The Ohio Department of Corrections, in a statement released late Tuesday, said Castro, who was incarcerated at the Correctional Reception Center outside Cleveland, was found hanging in his cell at 9:20 p.m. Eastern time. He was not under suicide watch at the time, but was being checked by guards every 30 minutes. He was awaiting a series of mental and physical evaluations before being transferred to a permanent facility, said JoEllen Smith, a spokeswoman for the Ohio Department of Corrections.
Jaye Schlachet, Castro’s attorney, told Reuters that prison authorities denied requests for an independent psychological examination, both in the county jail and the state prison.

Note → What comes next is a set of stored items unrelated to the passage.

Laboratory data

| composition | unit cell, experimental |
|---|---|
| RbPaF6 (orthorhombic) | a = 5.86 Å, b = 11.97 Å, c = 8.04 Å |
| EuSe (Fm-3m, cubic, 298.15 K) | a = 6.194 Å |
| Hf2Zn (I4/mmm, MoSi2 type) | a = 3.25 Å, c = 11.21 Å |
| CdTm2S4 (Fd-3m, spinel) | a = 11.1 Å |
Measured properties

compound & method & thermal conductivity [W/(m K)] \\
\hline
Ta (1200 K) & experiment & 61 \\
SiO2 (amorphous, 293 K) & experiment & 1.25 \\
Bi2Te2.7Se0.3 (polycrystal, n-type, bulk, 30 um grains, 300 K) & experiment & 1.6 \\
CaAl2Si2O8 (anorthite, 293 K) & experiment & 1.69 \\
Zn (P63/mmc, hcp) & experiment & 119 \\
BN (polycrystal, hexagonal, pyrolytic BN, textured, along a, 298 K) & experiment & 62.8 \\
Zn (polycrystal, 673 K) & experiment & 96.7 \\
SiC (ceramic, pressureless sintered, 3.10 g/cm3) & experiment & 129.79 \\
Experimental results

As measured, Nb4AlC3 (413 MAX phase, along c) is found to have a Young's modulus of 353 GPa.
Pt0.552Rh0.448 (30 wt% Rh, 1073 K) was studied experimentally, and its Young's modulus equals 222.1 GPa.
As measured, AlB12 is found to have a Young's modulus of 430 GPa.
MoS2 (monolayer, effective modulus of suspended monolayer, in the basal plane) was studied experimentally, and its Young's modulus equals 270 GPa.
Al2O3 (ceramic, 1273 K) was studied experimentally, and its Young's modulus equals 320 GPa.
As measured, Ti (commercially pure) is found to have a Young's modulus of 110 GPa.
Si3N4 (ceramic, hot-pressed, typical grade) was studied experimentally, and its Young's modulus equals 290 GPa.
As measured, CdGeAs2 is found to have a Young's modulus of 76.2 GPa.
As measured, Cu is found to have a Young's modulus of 129.45 GPa.
W (1273 K) was studied experimentally, and its Young's modulus equals 368 GPa.
Ti (bulk material) was studied experimentally, and its Young's modulus equals 110 GPa.
As measured, SiC (ceramic, hot-pressed with sintering additives) is found to have a Young's modulus of 451 GPa.
W (fibre, 10 um diameter, along its axis) was studied experimentally, and its Young's modulus equals 404.7 GPa.
As measured, C (Fd-3m, diamond, 298 K) is found to have a Young's modulus of 1120 GPa.
As measured, Ta (bcc) is found to have a Young's modulus of 179 GPa.
As measured, Cu (film, electroplated) is found to have a Young's modulus of 105.5 GPa.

Suicides in prison occur at a higher rate than in the general population. A 2010 study commissioned by the US Justice Department’s National Institute of Corrections calculated that the suicide rate in county jails – where suicides are highest – were 38 deaths per 100,000 inmates – about three times greater than for the general US population, which sees 11 such deaths per 100,000 citizens.
Suicide rates in both jails and prisons are down from the past 20 years because of “increased scrutiny,” Hayes says. “Correctional administrators now have been convinced that there are things that can be done to prevent suicides,” such as better staff training, safer facilities, and improved procedural standards, he says.
Ms. Smith says the state plans to review how Castro managed to commit suicide.
On Wednesday, Cuyahoga County Prosecutor Tim McGinty released a statement calling Castro a coward. “This man couldn’t take, for even a month, a small portion of what he had dished out for more than a decade,” Mr. McGinty said.